Team started well, but about halfway, Matts Stomach problems slowed him, as well as a knee injury. Roger was improved, but still not comfortable.

So for the last 2 sections, we walked almost all the distance. We felt the first real heat today, on a bitumen road in a valley at the end of the stage.We got in ok and camped in a recently slashed field in a town called Langerfville.

A feature of the villages and farm areas, is the use of a border of trees as weather “shields” around the areas.


STAGE 3 The farmlands of Langerfield.

Matt awoke with a fever, no appetite and feeling washed out. From the start he was struggling. He walked strongly, but was unable to run.

It was supposed to be an easy day, but in the middle sections we came upon kilometers of ravines, 10-20m deep. They were steep and extremely slippery going down  That tested us all, but Matt, with a loss of strength had to battle really hard. He had a 15min rest at CP2. By CP 3 the terrain was easier, and Matt got to his feet after only a 5 min rest. That was a good sign, as well as a strong walk out of the CP. The last section was a vehicle track, which sounds, but we climbed 400m in 8km.

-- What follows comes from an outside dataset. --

Calculated properties

Calculations on gaseous BBr3(py) (name: tribromo(pyridine)boron) with ωB97X-D3(BJ) yield a zero-point energy of 2.707 eV.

Today we climbed 700m to 2500m. It’s cloudy now and quite cool. A bit different to yesterday when it was over 30deg at this time 8pm.

Tomorrow will be more difficult, so we all hope that Matt wakes feeling a lot better.

We go to a feature tomorrow, called Heaven Gate. A huge natural arch.

I’ll detail blog on it tomorrow.

Thanks for the emails received so far. Please reply with the State of Origin score if you are emailing.

This will be the first one I have missed watching.